Player stamina is also more nuanced than it was previously. As you’d expect, players run a bit slower when they’re low on energy, but they now also make mistakes. As commentator Peter Beglin reminds us too often (since commentary has been improved, but not by much): “When the body goes, the mind sometimes goes with it,” and that’s never been more prevalent in a football game than it is here.
That tactic that you tried and failed with right after kick off could work when you’re 88 minutes into a high-tempo match, since a tired defender might not be as alert to the threat. Your fresh but diminutive midfielder that would usually be muscled off the ball easily might be able to give a bit back to a defender that’s been in full panic defence mode for 75 minutes.
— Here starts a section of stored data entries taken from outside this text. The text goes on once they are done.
# Absorption with the atoms in motion: Na3LiGa2Cu3Ag3I12, polymorph S123

The nominal charges in Na3LiGa2Cu3Ag3I12 are Na +1, Li +1, Ga +1, Cu +1, Ag +1 and I -1.

## Absorption with the atoms in motion, of Na3LiGa2Cu3Ag3I12 in polymorph S123

Structure: S123 (P1), 48 atoms

Displacing a supercell's atoms lets light drive transitions that the static crystal forbids, by momentum or by symmetry, and it shifts and smears the allowed ones. So the independent-particle spectrum of the main supercell of 48 atoms, from the calculation of the gap against temperature, is compared at rest and as displaced for 300 K. Each is VASP's, in r²SCAN+rVV10 at the held density, on a 5×4×2 mesh of 20 distinct wave vectors, with Gaussians of 0.1 eV. It is used up to 5.12 eV, within which the empty bands cover every transition. The density comes from one wave vector and the mesh need not have the crystal's symmetry, so directions that should be alike can differ a little.

### At rest

The least gap on the mesh is 1.8751 eV. VASP printed these diagonal components:

```
  frequency dependent IMAGINARY DIELECTRIC FUNCTION (independent particle, no local field effects) density-density
     E(ev)      X         Y         Z
    0.500000    0.000000    0.000000    0.000000
    0.600000    0.000000    0.000000    0.000000
    0.700000    0.000000    0.000000    0.000000
    0.800000    0.000000    0.000000    0.000000
    0.900000    0.000000    0.000000    0.000000
    1.000000    0.000000    0.000000    0.000000
    1.100000    0.000000    0.000000    0.000000
    1.200000    0.000000    0.000000    0.000000
    1.300000    0.000000    0.000000    0.000000
    1.400000    0.000000    0.000000    0.000000
    1.500000    0.000000    0.000000    0.000000
    1.600000    0.000010    0.000010    0.000000
    1.700000    0.002708    0.002867    0.000072
    1.800000    0.103339    0.117312    0.003432
    1.900000    0.540501    0.653946    0.054185
    2.000000    0.461385    0.542041    0.373552
    2.100000    0.593334    0.602537    0.684249
    2.200000    1.264615    1.325906    1.044706
    2.300000    1.561542    1.243089    1.164486
    2.400000    2.086404    1.583641    0.822740
    2.500000    3.157332    3.019358    0.948141
    2.600000    4.678277    3.680109    1.206814
    2.700000    4.734979    4.047203    1.267080
    2.800000    6.011771    3.906712    1.670688
    2.900000    5.269109    3.502071    2.199642
    3.000000    3.888393    3.869214    2.736852
    3.100000    3.810179    4.740686    2.889813
    3.200000    4.080330    4.415271    2.830628
    3.300000    4.334075    3.814601    3.013425
    3.400000    4.454547    3.628613    3.414098
    3.500000    4.869418    3.089399    3.508674
    3.600000    4.560664    3.085584    3.388255
    3.700000    4.992138    3.492972    3.952277
    3.800000    5.311248    3.422885    4.723715
    3.900000    5.602090    3.424889    5.079967
    4.000000    5.857842    3.495113    5.523308
    4.100000    5.122254    3.139939    5.113497
    4.200000    4.752718    3.265614    5.009418
    4.300000    4.712341    3.468609    5.458192
    4.400000    5.184001    3.741482    5.851257
    4.500000    5.678889    4.131758    6.076542
    4.600000    4.948183    4.057981    6.033824
    4.700000    4.244638    4.254537    5.675372
    4.800000    4.475619    5.140813    5.639669
    4.900000    4.993086    5.579355    5.302014
    5.000000    4.880850    5.576981    5.075074
    5.100000    4.744304    5.714039    5.007924
```

### At 300 K, snapshot 2

The least gap on the mesh is 1.5094 eV. VASP printed these diagonal components:

```
  frequency dependent IMAGINARY DIELECTRIC FUNCTION (independent particle, no local field effects) density-density
     E(ev)      X         Y         Z
    0.500000    0.000000    0.000000    0.000000
    0.600000    0.000000    0.000000    0.000000
    0.700000    0.000000    0.000000    0.000000
    0.800000    0.000000    0.000000    0.000000
    0.900000    0.000000    0.000000    0.000000
    1.000000    0.000000    0.000000    0.000000
    1.100000    0.000000    0.000000    0.000000
    1.200000    0.000000    0.000000    0.000000
    1.300000    0.000000    0.000000    0.000000
    1.400000    0.000095    0.000042    0.000022
    1.500000    0.007144    0.004602    0.001840
    1.600000    0.083344    0.078617    0.027681
    1.700000    0.241386    0.261760    0.128114
    1.800000    0.485990    0.464227    0.308533
    1.900000    0.747826    0.980008    0.430663
    2.000000    0.730721    1.355324    0.630104
    2.100000    1.089295    1.505229    0.829487
    2.200000    1.954206    2.069374    1.007138
    2.300000    2.737496    2.179628    1.386818
    2.400000    3.580770    1.862496    1.272221
    2.500000    4.219807    2.421708    1.332076
    2.600000    4.779116    3.197601    1.403069
    2.700000    4.605110    3.672706    1.622280
    2.800000    3.818722    4.375302    2.113452
    2.900000    3.867113    4.030509    2.430089
    3.000000    4.018474    3.734513    2.579125
    3.100000    3.751833    3.749826    2.742446
    3.200000    3.723535    3.542000    2.986542
    3.300000    3.889030    3.173311    3.153015
    3.400000    3.709135    3.218061    3.147778
    3.500000    3.731897    3.342722    3.425957
    3.600000    4.193702    3.378742    3.731276
    3.700000    4.901135    3.523888    3.790479
    3.800000    4.997486    3.680482    3.751646
    3.900000    4.756216    3.582446    4.254848
    4.000000    4.786700    3.446540    4.918903
    4.100000    5.066051    3.700467    5.239964
    4.200000    5.382421    3.774964    5.330711
    4.300000    5.501070    3.749986    5.838548
    4.400000    5.396397    3.912564    6.235051
    4.500000    5.513060    4.242846    6.594675
    4.600000    5.508038    4.315765    6.624414
    4.700000    5.498288    4.429945    6.513841
    4.800000    5.346477    4.772632    6.354879
    4.900000    5.031566    5.144347    6.267132
    5.000000    4.807023    5.574812    6.125983
    5.100000    4.759574    5.636272    5.878282
```

### At 300 K, snapshot 4

The least gap on the mesh is 1.0820 eV. VASP printed these diagonal components:

| Volume expansion, quasi-harmonic over volume (10⁻⁶/K) | the fit's range | 30.24 − 29.97 | 0.27 |
| Volume expansion, quasi-harmonic over volume (10⁻⁶/K) | the potential against DFT | 29.97 × (1.04²/0.87 − 1) | 7.29 |
| Grüneisen parameter, αBV/Cv | supercell, mesh and strain | 1.31 − 1.35 | −0.04 |
| Grüneisen parameter, αBV/Cv | the two theories | 2.99 × 0.0500, which is BV/Cv in 10⁶ K | 0.15 |
| Grüneisen parameter, αBV/Cv | the potential against DFT | 1.35 × (1.04/0.87 − 1) | 0.26 |
| Cp (J/(K mol of atoms)) | supercell, mesh and strain | 24.58 − 24.62 | −0.04 |
| Cp (J/(K mol of atoms)) | the expansion's bar | 2 × 7.25/26.98 × 0.31, which is Cp − Cv | 0.17 |
| Vibrational entropy (J/(K mol of atoms)) | supercell, mesh and strain | 43.10 − 43.10 | 0.00 |
| Vibrational entropy (J/(K mol of atoms)) | the potential against DFT | 1.5R × ln 1.04 | 0.49 |
| Static bulk modulus (GPa) | supercell, mesh and strain | 74.87 − 74.94 | −0.07 |
| Static bulk modulus (GPa) | the potential against DFT | 74.94 × (1/1.04 − 1) | −2.88 |
| Bulk modulus, quasi-harmonic over volume (GPa) | the fit's range | 70.88 − 70.11 | 0.77 |
| Bulk modulus, quasi-harmonic over volume (GPa) | the potential against DFT | 70.11 × (1/1.04 − 1) | −2.70 |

In fact, when it comes to action on the field, the only real complaint that can be found is to do with the instant replays. Konami still insist that you have to press the tiny Options button to skip each scene of a replay – which are more numerous than before – and there’s no ability to turn them off entirely. The playback may be nice to look at – as is most of the game – but the freeze as a replay starts or just after it finishes is also unwelcome. It may be a little thing to comment on, but when you’re gritting your teeth and trying to find a breakthrough against a stubborn opponent, it can be a real stick in the spokes when you’re having to skip replay after replay.
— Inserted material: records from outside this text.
# Ion migration and ionic conductivity: KLuBr4, polymorph S2

The nominal charges in KLuBr4 are K +1, Lu +3 and Br -1.

Barriers to a vacancy's hops by the climbing-image nudged elastic band, and its diffusion by molecular dynamics, in a learned interatomic potential that is given the cell's charge. It asks whether any ion moves easily enough to conduct. Only single vacancies are followed. Interstitials, the cost of making a vacancy, its trapping by dopants, grain boundaries and electronic conduction are left out, and the nuclei are classical. Runs with vacancies were made only for K, which needn't be the most mobile ion. One hop of K was checked in DFT.

## The cell

The hops below are between the numbered atoms of the cell as the potential relaxed it.

Relaxed again in the learned potential, the cell has 24 atoms, with a = 6.700, b = 7.121 and c = 17.068 Å, α = 82.9°, β = 90.0° and γ = 90.0°. Its volume is 33.665 Å³ per atom, 0.1% less than in r²SCAN+rVV10. This is the smallest cell with its shortest edges, and all directions below refer to it.

| Atom | Element | x | y | z |
| --- | --- | --- | --- | --- |
| 1 | K | 0.8729 | 0.0420 | 0.3245 |
| 2 | K | 0.3729 | 0.4580 | 0.1755 |
| 3 | K | 0.1271 | 0.9580 | 0.6755 |
| 4 | K | 0.6271 | 0.5420 | 0.8245 |
| 5 | Br | 0.9209 | 0.2567 | 0.4840 |
| 6 | Br | 0.0844 | 0.8112 | 0.0760 |
| 7 | Br | 0.0791 | 0.7433 | 0.5160 |
| 8 | Br | 0.9156 | 0.1888 | 0.9240 |
| 9 | Br | 0.5844 | 0.6888 | 0.4240 |
| 10 | Br | 0.4209 | 0.2433 | 0.0160 |
| 11 | Br | 0.4156 | 0.3112 | 0.5760 |
| 12 | Br | 0.5791 | 0.7567 | 0.9840 |
| 13 | Br | 0.3829 | 0.1933 | 0.3516 |
| 14 | Br | 0.5830 | 0.8599 | 0.1975 |
| 15 | Br | 0.6171 | 0.8067 | 0.6484 |
| 16 | Br | 0.4170 | 0.1401 | 0.8025 |
| 17 | Br | 0.0830 | 0.6401 | 0.3025 |

Cl 0.670 0.788 0.016
Cl 0.676 0.144 0.052
Cl 0.207 0.669 0.823
Cl 0.414 0.213 0.229
Cl 0.360 0.943 0.025
Cl 0.584 0.469 0.046
Cl 0.340 0.207 0.930
Cl 0.304 0.395 0.765
Cl 0.203 0.511 0.034
Al has 4 Cl at 2.11–2.17 Å; Co has 4 Cl at 2.24–2.31 Å; Cu has 2 to 4 Cl at 2.11–2.58 Å (uncounted ones from 2.67); B has 3 Cl at 1.74–1.75 Å; P has 3 or 4 Cl at 1.94–2.11 Å.
By those neighbours, no two Al share an anion; the Co polyhedra share corners with one another and form isolated groups; the Cu polyhedra share corners with one another and form isolated groups; no two B share an anion; no two P share an anion. All the bonds between cations and anions together form isolated groups and a three-dimensional network.
Volume 25.78 Å³/atom. Energy +24.1 meV/atom above DFT's lowest, where the learned potential had +21.8 above its own lowest of these.
On the final k-mesh, 3×2×2, the largest force is 0.010 eV/Å.
The gap is 1.09 eV, and direct to within 0.005 eV.
The valence top lies at k = (0.333, 0.500, 0.000) in the calculated cell's axes in the down spin, and is 89% Cu d and 10% Cl p. Its inverse masses along x, y and z are 0.04, 0.02 and 0.04 per electron mass.
The conduction bottom lies at k = (0.333, 0.000, 0.000) in the calculated cell's axes in the down spin, and is 50% Cl p, 30% P s, 12% Co d and 5% Cl s. Its inverse masses along x, y and z are 0.13, 0.03 and 0.02 per electron mass.
The net moment's size is 6.00 μB for the 54 atoms, with Cl 0.00 to 0.07, Co 2.46 and Cu 0.00 to 0.07 in the atoms' spheres.
The relaxation and the bands in r²SCAN+rVV10 took 217.4 CPU core-hours.

S2029, an ordered state, has 54 atoms in the cell that was calculated.
Relaxed:
P1; a 9.622, b 10.308, c 15.181, α 96.7, β 105.8, γ 109.2
Al 0.013 0.638 0.841
Al 0.783 0.570 0.404
Al 0.313 0.028 0.610
Co 0.401 0.520 0.728
Co 0.675 0.260 0.062
Cu 0.728 0.480 0.901
Cu 0.514 0.216 0.852
Cu 0.443 0.701 0.944
Cu 0.315 0.333 0.506
Cu 0.601 0.575 0.062
Cu 0.963 0.344 0.289
Cu 0.513 0.806 0.656
Cu 0.105 0.430 0.529
Cu 0.830 0.839 0.579
B 0.401 0.719 0.276
B 0.738 0.132 0.438
P 0.107 0.989 0.153
P 0.032 0.150 0.927
Cl 0.200 0.597 0.941
Cl 0.467 0.413 0.851
Cl 0.538 0.493 0.364
Cl 0.905 0.725 0.927
Cl 0.561 0.780 0.238
Cl 0.860 0.415 0.020
Cl 0.141 0.409 0.673
Cl 0.479 0.746 0.803
Cl 0.040 0.851 0.233
Cl 0.512 0.068 0.944
Cl 0.766 0.873 0.700
Cl 0.150 0.063 0.668
Cl 0.873 0.538 0.292
Cl 0.143 0.292 0.044
Cl 0.545 0.130 0.712
Cl 0.525 0.375 0.098
Cl 0.511 0.509 0.617
Cl 0.905 0.126 0.415
Cl 0.830 0.032 0.930
Cl 0.003 0.240 0.821
Cl 0.184 0.441 0.407
Cl 0.294 0.947 0.134
Cl 0.822 0.445 0.764
Cl 0.678 0.788 0.049
Cl 0.723 0.115 0.548
Cl 0.406 0.796 0.385
Cl 0.223 0.175 0.254
Cl 0.594 0.155 0.352
Cl 0.159 0.042 0.912
Cl 0.105 0.762 0.756
Cl 0.882 0.801 0.453
Cl 0.297 0.108 0.482
Cl 0.284 0.807 0.574
Cl 0.876 0.487 0.519
Cl 0.806 0.172 0.171
Cl 0.229 0.584 0.201
Al has 4 Cl at 2.09–2.20 Å; Co has 4 Cl at 2.24–2.31 Å; Cu has 2 to 4 Cl at 2.11–2.52 Å; B has 3 Cl at 1.73–1.75 Å; P has 3 or 4 Cl at 1.94–2.07 Å.
By those neighbours, no two Al share an anion; no two Co share an anion; the Cu polyhedra share corners with one another and form isolated groups; no two B share an anion; no two P share an anion. All the bonds between cations and anions together form isolated groups and a three-dimensional network.
Volume 24.69 Å³/atom. Energy +29.8 meV/atom above DFT's lowest, where the learned potential had +22.2 above its own lowest of these.
On the final k-mesh, 3×3×2, the largest force is 0.016 eV/Å.
The gap is 1.20 eV, and direct to within rounding.
The valence top lies at k = (0.000, 0.333, 0.500) in the calculated cell's axes in the down spin, and is 81% Cu d, 12% Cl p and 4% Co d. Its inverse masses along x, y and z are 0.08, 0.01 and 0.10 per electron mass.
The conduction bottom lies at k = (0.000, 0.333, 0.000) in the calculated cell's axes in the down spin, and is 59% Co d, 22% Cl p, 12% P s and 4% Cu d. Its inverse masses along x, y and z are 0.15, 0.07 and 0.01 per electron mass.
The net moment's size is 6.00 μB for the 54 atoms, with Co 2.46 to 2.48 in the atoms' spheres.
The relaxation and the bands in r²SCAN+rVV10 took 204.7 CPU core-hours.

S2437, an ordered state, has 54 atoms in the cell that was calculated.
Relaxed:
P1; a 9.819, b 9.875, c 14.207, α 77.5, β 70.4, γ 77.6
Al 0.311 0.116 0.022
Al 0.754 0.995 0.259
Al 0.221 0.858 0.470
Co 0.968 0.456 0.333
Co 0.359 0.365 0.578
Cu 0.989 0.031 0.984
Cu 0.457 0.894 0.215
Cu 0.890 0.759 0.449
Cu 0.686 0.322 0.435
Cu 0.074 0.206 0.520
Cu 0.569 0.120 0.759
Cu 0.344 0.680 0.673
Cu 0.772 0.544 0.892
Cu 0.970 0.501 0.111
B 0.852 0.234 0.794
B 0.661 0.769 0.702
P 0.097 0.696 0.862
P 0.559 0.568 0.139
Cl 0.019 0.188 0.837
Cl 0.895 0.190 0.451
Cl 0.362 0.231 0.870
Cl 0.179 0.249 0.127
Cl 0.515 0.025 0.054
Cl 0.267 0.176 0.584
Cl 0.807 0.126 0.112
Cl 0.592 0.108 0.367
Cl 0.950 0.922 0.302
Cl 0.790 0.068 0.794
Cl 0.266 0.004 0.330
Cl 0.055 0.959 0.587
Cl 0.817 0.390 0.260
Cl 0.571 0.620 0.706
Cl 0.057 0.612 0.191
Cl 0.802 0.564 0.459
Cl 0.168 0.363 0.382
Cl 0.932 0.453 0.981
Cl 0.479 0.460 0.420
Cl 0.219 0.509 0.687
Cl 0.572 0.278 0.619
Cl 0.478 0.391 0.150
Cl 0.897 0.339 0.666
Cl 0.699 0.336 0.882
Cl 0.422 0.794 0.506
Cl 0.205 0.943 0.027
Cl 0.715 0.877 0.575
Cl 0.530 0.887 0.791
Cl 0.829 0.694 0.743
Cl 0.679 0.811 0.245
Cl 0.210 0.860 0.771
Cl 0.938 0.816 0.973
Cl 0.245 0.602 0.938
Cl 0.132 0.683 0.460
Cl 0.558 0.665 0.992
Cl 0.368 0.692 0.215
Al has 4 Cl at 2.11–2.17 Å; Co has 4 Cl at 2.22–2.34 Å; Cu has 3 to 5 Cl at 2.17–2.61 Å; B has 4 Cl at 1.84–1.88 Å; P has 3 Cl at 2.02–2.16 Å.
By those neighbours, no two Al share an anion; no two Co share an anion; the Cu polyhedra share corners with one another and form isolated groups; no two B share an anion; no two P share an anion. All the bonds between cations and anions together form a three-dimensional network.
Volume 23.17 Å³/atom. Energy +11.6 meV/atom above DFT's lowest, where the learned potential had +25.5 above its own lowest of these.
On the final k-mesh, 3×3×2, the largest force is 0.034 eV/Å.
The gap is 0.07 eV, and the smallest direct one 0.09 eV.
The valence top lies at k = (0.000, 0.000, 0.000) in the calculated cell's axes in the down spin, and is 80% Cu d, 11% Cl p and 7% Co d. Its inverse masses along x, y and z are 0.10, 0.04 and 0.02 per electron mass.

But even with that said, I can’t reiterate enough that seemingly little changes make for big and welcome differences in Pro Evolution Soccer 2017’s gameplay. Previously, and the same could be said of FIFA, there was a tendency for matches to feel more or less identical, because teams would play the same way each time no matter what tactic they had been set to use or which opponent they were facing. That isn’t the case here. Matches feel truly organic and as if they have a life and excitement about them that just hasn’t been seen before in either of the main franchises. It should also be noted that there are no sudden unexplainable comebacks or miracle breakthroughs from CPU opponents when you’ve dominated them for the entire match, either – unless you make a mistake, of course – and that also adds to the realism. Opponents fight to get back into a game, but there’s never the feeling that you’ve been somehow screwed over if you do concede a late goal.
If you play at a suitably challenging difficulty level, Pro Evolution Soccer 2017 will still be providing entertainment well up to the point that next year’s inevitable edition is launched. The alterations on the field flow back into the relatively unchanged modes such as the Master League, making them more compelling than ever before. FIFA may play a good game of FIFA, but PES 2017’s team roles, skills, abilities and the new adaptive AI have a genuine effect on how things play out when you’ve got the ball at your feet, meaning that it’s a fantastic simulation of actual football.
This review is based on the PlayStation 4 version of the game, which we were provided with.
While the upgrades made outside of the match this year are barely worthy of the name, the improved action on PES 2017's pitches is more than enough to warrant the asking price. Superb stuff, indeed.